The aide claims that Mbagaya sacked him for receiving Sh10 million from David Barno Some, a director of Keibukwo Investment.

In 2015 Some allegedly approached Mbagaya and another commissioner to acquire the lease of Caxton House on Kenyatta Avenue which due for renewal and which belonged to Sayani Investments. In exchange Some was to pay Sh10 million.

“Some handed us the box with the cash which we took to the car owned and driven by another commissioner. The commissioner was to deliver the same to Mrs Mbagaya. I declined the offer to board the same car as I had class,” the aide said in his affidavit.

In the evening Mbagaya allegedly called him and complained that Sh2 million was missing.

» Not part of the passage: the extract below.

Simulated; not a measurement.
{"formula": "Y4PtSe3", "space_group": "I4/mmm", "property": "optical response and colour of a metal", "method": {"name": "r²SCAN", "program": "dft", "known_error": "In our tests on 21 metals, its reflectance near 633 nm missed the measured one by 4 percentage points in the median, but by 19 to 28 in copper, TiN and AuAl₂, and in an earlier test by 38 in VN."}, "notes": ["The spectrum is that of independent particles, without local fields or spin–orbit coupling. The free electrons' damping isn't calculated, but taken as 0.1 eV. The transitions between bands are smeared by 0.1 eV, and their lifetimes, which would smooth peaks and dips, are left out.", "A reflectance is a flat surface's at normal incidence, and the colour is that of its mirror reflection in daylight. They and ε are means over polarisations. The film is free-standing and has that mean ε, and the sunlight is AM1.5G. The sphere is far smaller than the wavelength, and a value for a range is a mean over photon energy. The dip is the lowest clear local minimum from 390 to 750 nm, and its place is only rough.", "These are the figures of the magnetic order that is given, and can change much with that order. The plasma energy and colour can be far off if the moments are false.", "The lowest plasmon is taken as the first energy at which ε₁ rises through zero with an ε₂ under 2, or under 5 if that zero is sharp. The strongest peak of energy loss can lie far higher. Over 8 eV ε₁ often grazes zero, so the plasmon can be many eV wide, and another zero could have counted. Its energy hasn't been tested against measurement."], "caution": "The crystal's structure or ground state is in some doubt; see the notes after the results.", "structure": {"cell": {"a": 5.803, "c": 11.558}, "sites": [["Y", "4c", 0, 0.5, 0], ["Y", "4e", 0, 0, 0.2406], ["Pt", "2a", 0, 0, 0], ["Se", "2b", 0, 0, 0.5], ["Se", "4d", 0, 0.5, 0.25]], "relaxed_in": "r²SCAN", "starting_structure": "a calculated one, made by putting other elements into a structure from the Materials Project or the Crystallography Open Database and relaxing it with the learned potential PET-OMat"}, "values": {"unscreened_plasma_energy_of_free_electrons_eV": 2.68, "least_unscreened_plasma_energy_over_polarisations_eV": 2.1, "polarisation_of_plasmon_and_onset": "across c", "lowest_plasmon_eV": 15.29, "interband_onset_eV": null, "reflectance_percent": {"450 nm": 27, "550 nm": 28, "633 nm": 33, "650 nm": 34}, "permittivity_at_633_nm": {"ε1": 2.2, "ε2": 7.5}, "dip_in_reflectance": {"wavelength_nm": 490, "reflectance_percent": 24}, "interband_ε2": {"0.5 eV": 45, "0.75 eV": 16, "1 eV": 11, "1.25 eV": 7.6, "1.5 eV": 7.3, "2 eV": 7.0, "3 eV": 8.1, "5 eV": 6.1}, "colour_CIELAB": {"L*": 60, "a*": 6, "b*": 2, "C*": 6}, "sunlight_absorbed_by_an_opaque_piece_percent": 61, "daylight_through_a_10_nm_film_percent": 55, "width_of_hyperbolic_range_eV": 0.0, "absorption_of_a_small_sphere_in_water_um2_per_um3": {"400 to 700 nm": 16, "700 to 1350 nm": 13}, "mean_interband_ε2_from_800_to_2500_nm": 14}, "ground_state": {"method": "r²SCAN", "program": "dft", "energy_above_hull_meV_per_atom": 67, "magnetic_order": "ferromagnetic", "kind_of_order_is_decided_in_this_method": false}, "notes_on_the_results": {"notes": ["The free electrons' plasma energy is 2.68 eV (2.9 across c and 2.1 along c). The plasmon is given for light polarised across c, where the crystal conducts best. That polarisation's ε₁ first rises through zero at 1.25 eV, but with an ε₂ of 5.8 that is too damped to count as a plasmon. The lowest zero that is sharp, or has little loss, is the plasmon at 15.29 eV.", "Up to 8 eV, the mean ε₂ of the transitions between bands has local peaks of 8.8 at 3.5 eV and 8.6 at 5.7 eV. For light polarised across c, the ε₂ of the transitions between bands is already over 1 at 0.3 eV, the lowest energy that is looked at, so no onset is given. A clear window, in which it stays under 1 just above the plasmon, is looked for only where the plasmon lies under 5 eV.", "Between 0.5 and 5 eV, a small sphere of it in water absorbs with its most prominent peak at 4.28 eV, where its cross-section for each volume is 38 μm² per μm³ and ε is 0.59 + 6.2i for the polarisation that absorbs most. The sphere's plasmon needs ε₁ near −3.5 and a small ε₂.", "From 1.25 eV to 1.50 eV, ε₁ is negative for one polarisation and positive for another, and that is the widest of several such stretches. But to count as hyperbolic it has to be larger in size than ε₂ in both, and no such range is 0.05 eV wide. Within that stretch it comes nearest at 1.29 eV, where ε is 0.74 + 5.8i across c and −1.7 + 12i along c.", "The remaining notes are on the crystal's structure and ground state.", "The magnetic order is undecided, since the lowest states are too close to rank with confidence. DFT often gives a metal weak moments that the real one lacks, so this one's may not be real."]}, "run_times": {"this_property": ["r²SCAN single point with independent-particle optics (8 atoms, 432 k-points, 136 bands, k·p interpolation between the k-points, spin-polarised): 1.9 min on 4 vCPUs (AMD EPYC)."]}}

“There was suspicion that I might have pinched part of the bounty. She wanted an explanation. I contacted Some and conveyed the message but he told me he had hived the money,” the statement reads.

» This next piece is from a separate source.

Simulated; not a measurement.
{"formula": "LuTaO4", "space_group": "P2/c", "property": "point defect", "of": {"defect": "Ta on Lu's site"}, "method": {"name": "r²SCAN supercell at one k-point, searched from several starting structures in PBEsol, corrected for its size, and set against HSE06's band edges", "program": "VASP 6.6.1, with our DFT code for the band edges and the permittivity, and pydefect 0.10.1 for the correction", "known_error": "This sort of defect wasn't checked systematically, but donors' levels deeper than 0.1 eV were 0.4 eV from measured ones on average, and anion vacancies' 0.6 eV; formation energies were 0.5 eV off for Schottky and Frenkel pairs, nearly all in halides, and a like calculation of neutral oxygen vacancies was 0.8 eV off."}, "notes": ["Charges from +2 to −4 were calculated, in a supercell of 96 atoms whose images lie 10.9 Å apart. There, at one mean-value k-point, away from Γ, VASP relaxed 30 defect structures with PBEsol, and then, with r²SCAN, the best at each charge that the defect held. A relaxation stops, often at its first step in the second functional, once it is predicted to gain under 4 meV more in the first or 8 meV in the second, and that gain is counted. One that runs out of steps may have up to 50 meV left. The size correction (after Kumagai and Oba) uses a static permittivity of 14 to 26 by axis.", "The remaining notes are on the crystal's structure and ground state.", "In a wide-gap oxide of Ti, V, Nb, Ta, Mo or W, the gap in r²SCAN is typically 0 to 15% below the measured edge of absorption, by our tests.", "With spin–orbit coupling a gap in r²SCAN is usually too narrow, so it needn't be nearer the real one than the gap without."], "caution": "Some of these results are doubtful; see the notes after them.", "structure": {"cell": {"a": 5.054, "b": 5.426, "c": 5.232, "beta": 96.04}, "sites": [["Lu", "2e", 0, 0.231, 0.25], ["Ta", "2f", 0.5, 0.6968, 0.25], ["O", "4g", 0.2476, 0.0832, 0.595], ["O", "4g", 0.2669, 0.4328, -0.001]], "relaxed_in": "r²SCAN", "starting_structure": "a calculated one from the Materials Project"}, "values": {"host_band_gap_eV": 5.75, "stable_charges": [2, 1, 0, -1, -2, -3], "transition_levels": [{"charges": "+2/+1", "above_valence_band_eV": 4.08, "below_conduction_band_eV": 1.67}, {"charges": "+1/0", "above_valence_band_eV": 4.86, "below_conduction_band_eV": 0.89}, {"charges": "0/-1", "above_valence_band_eV": 4.98, "below_conduction_band_eV": 0.77}, {"charges": "-1/-2", "above_valence_band_eV": 5.13, "below_conduction_band_eV": 0.62}, {"charges": "-2/-3", "above_valence_band_eV": 5.55, "below_conduction_band_eV": 0.2}], "formation_energy_with_fermi_level_at_valence_band_top_eV": {"+2": -7.08, "+1": -3.0, "0": 1.86, "-1": 6.85, "-2": 11.98, "-3": 17.53, "-4": 23.67}, "formation_energy_with_fermi_level_in_mid_gap_eV": -1.32, "growth_for_these_energies": {"favours_the_defect": "most", "chemical_potentials_from_elements_at_0_K_eV": {"Ta": -0.11, "Lu": -3.91}, "in_equilibrium_with": ["solid Ta₄O₅ (structure by analogy)", "solid Ta₂O₅ (structure by analogy)"]}, "opposite_growth": {"chemical_potentials_from_elements_at_0_K_eV": {"Ta": -8.75, "Lu": -8.0}, "in_equilibrium_with": ["O₂ gas at 1000 K and 1 bar", "solid Lu₂O₃ from the Materials Project"], "adds_to_formation_energy_eV": 4.55}, "unpaired_electrons": {"+2": 0, "+1": 1, "0": 2, "-1": 1, "-2": 0, "-3": 1}, "capture_of_a_carrier": {"charge_before": 1, "captures": "hole", "zero_phonon_line_eV": 4.08, "relaxation_energy_eV": 0.83, "mean_phonon_energy_meV": 76, "huang_rhys_factor": 10.9, "classical_barrier_to_nonradiative_capture_eV": 3.21, "emission_peak_if_radiative_eV": 3.25, "emission_width_at_300_K_eV": 0.62}}, "ground_state": {"method": "r²SCAN", "program": "our DFT code", "energy_above_hull_meV_per_atom": 0, "magnetic_order": "none"}, "notes_on_the_results": {"notes": ["Aligned by the mean electrostatic potential, HSE06's valence-band top lies 0.74 eV below r²SCAN's, and its conduction-band bottom 0.40 eV above r²SCAN's, whose gap is 4.61 eV with the supercell's settings. These values leave out spin–orbit coupling, which narrows the ground state's gap by 0.10 eV. Unless it is said below, a deep level stays put while those edges move, so its depth changes by that edge's shift.", "At a charge of +2, it has 8 O at 2.02 to 2.50 Å, where Lu had 8 O at 2.23 to 2.54 Å. At a charge of +1, with one unpaired electron and 84% of the atoms' spin on one Ta, it has 8 O at 2.10 to 2.45 Å, where Lu had 8 O at 2.23 to 2.54 Å. At a charge of 0, with two unpaired electrons and 70% of the atoms' spin on one Ta, it has 7 O at 2.10 to 2.39 Å, where Lu had 8 O at 2.23 to 2.54 Å (of which 1 O is now 3.07 Å away). At a charge of −1, with one unpaired electron and 77% of the atoms' spin on one Ta, it has 6 O at 1.99 to 2.24 Å, where Lu had 8 O at 2.23 to 2.54 Å (of which 2 O are now 2.95 to 3.54 Å away), and one O atom has moved 1.1 Å away from the defect's site. At a charge of −2, it has 6 O at 1.97 to 2.36 Å, where Lu had 8 O at 2.23 to 2.54 Å (of which 2 O are now 2.93 to 3.55 Å away), and lies 0.3 Å off the site, and one O atom has moved 1.2 Å away from the defect's site.", "At a charge of −4 it or the atoms near it can rearrange, but the best such structure that was found misses being stable by 0.38 eV where it comes nearest: it has 5 O at 2.03 to 2.23 Å, where Lu had 8 O at 2.23 to 2.54 Å (of which 3 O are now 2.90 to 3.37 Å away), and lies 0.8 Å off the site.", "At a charge of +1 the defect can capture a hole from the valence-band top, which frees 4.08 eV. The atoms then move, by 2.2 amu^½ Å in mass-weighted distance, and give 0.83 eV to phonons, so the emission peaks at 3.25 eV. Of that relaxation, 0.31 eV is the correction for the cell's size, mostly for the ions' polarisation beyond it. The motion and its forces are only those within the cell. By the forces that set off that motion, the phonons' mean energy is 76 meV, and so the Huang–Rhys factor is 11. That makes the band 0.59 eV wide at half its height in the cold, and 0.62 eV at 300 K. The two states' parabolas cross 3.2 eV up, which is the classical barrier to capture without light. Any error in HSE06's gap passes into these energies. Stiff modes rule the phonons' mean energy, so the Huang–Rhys factor is a lower bound. The hole is taken from its band's edge, though by this method it first traps itself in this crystal, by 0.47 eV, which would lower the zero-phonon line by as much. In our tests in GaN, this method's emission peaks were 0.15 to 0.9 eV too low.", "Where Ta has a partly filled d or f shell, its levels are less sure, since r²SCAN misplaces such a shell. That near the conduction-band bottom, and at so high a charge, (−2/−3) may not lie in the gap at all, given the error of the correction for the cell's size.", "O₂ is taken as no richer than at 1000 K and 1 bar, and all else is at 0 K. With the Fermi level less than 3.54 eV above the valence-band top its energy is below zero, so it would form until it had pushed the Fermi level back.", "The level (−2/−3) lies inside r²SCAN's own conduction band, and would leave the gap if it moved with that edge to HSE06's. By this method, the last electron at a charge of −2 and −3 is bound hardly more deeply, if at all, than one that traps itself in the perfect crystal, which gains 0.53 eV with its self-interaction avoided. So it may belong or pass to the host, and those charges may not be stable. The charges 0 and −1 are stable by 0.08 eV at most, which is within this method's error, so they may not all be stable. Its structure at a charge of −3 isn't described here, and may differ by bonds that are broken or made. Each charge's spin was chosen in PBEsol, at a k-point that splits degenerate levels, so a higher one may be the true one. Places off the site weren't searched at a charge of +2, and so small an ion may lie lower at one. Only the nearest neighbours are listed, so longer bonds may be left out. In such a compound of Ta, HSE06's gap may be too wide as well as too narrow, and the levels' depths err with it. The edges' error also passes into the formation energies of charged states, and of those with a shallow or localised carrier."]}, "run_times": {"this_property": ["Our DFT code, r²SCAN single point (12 atoms, 72 k-points): 11 s on 4 vCPUs (Intel Xeon).", "Our DFT code, HSE06 single point with band energies (12 atoms, 40 k-points, bands at 5 k-points): 46 s on 16 vCPUs (AMD EPYC).", "Our DFT code, r²SCAN single point with band energies (12 atoms, 126 k-points, bands at 4 k-points): 14 s on 4 vCPUs (Intel Xeon Platinum 8259CL).", "Our DFT code, r²SCAN DFPT Γ-point phonons, permittivity and Born charges with their ground state (12 atoms, 72 k-points, further k-points of its own for the field's response): 4 s on one H100 GPU.", "pydefect, finite-size charge corrections, 31 runs: 2 to 3 s each on 4 vCPUs, summing to 66 s.", "Its runs, timed or not, include those on the perfect crystal, and any on an element, but not those behind its hull of competing phases."]}}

Some demanded his money back after the deal did not go through and stormed Mbagaya's office several times last year and this year.

Some has been unavailable for comment this week.

Sayani Investments are presently in court trying to block the transfer of Caxton House to Sadhani Ltd and Keibukwo Investment.

Mbagaya turned the aide out of her office and tried to get him sacked from the National Police Service, the aide claimed in his affidavit.

“I discharged my bodyguard in early July. We have been with him since 2013. I did so after I received complaints that he had stopped being my bodyguard and transformed himself into my PA handling letters. I also had issues of fraud and extortion against him,” Mbagaya said this week.

“What could I do to such a person, someone with a gun? I have no dispute with him. But I understand he has been picked up by people who are fighting me. They have hired a lawyer for him and given him money to fight me. We know those who are meeting him in his house to write negative statements about me,” she added.

Mbagaya was non-committal about whether the NLC commissioners would

resign as demanded by civil society.

“We serve at the public pleasure, and our term is coming to an end. But these things are hurting us. I read just intimidation,” she said.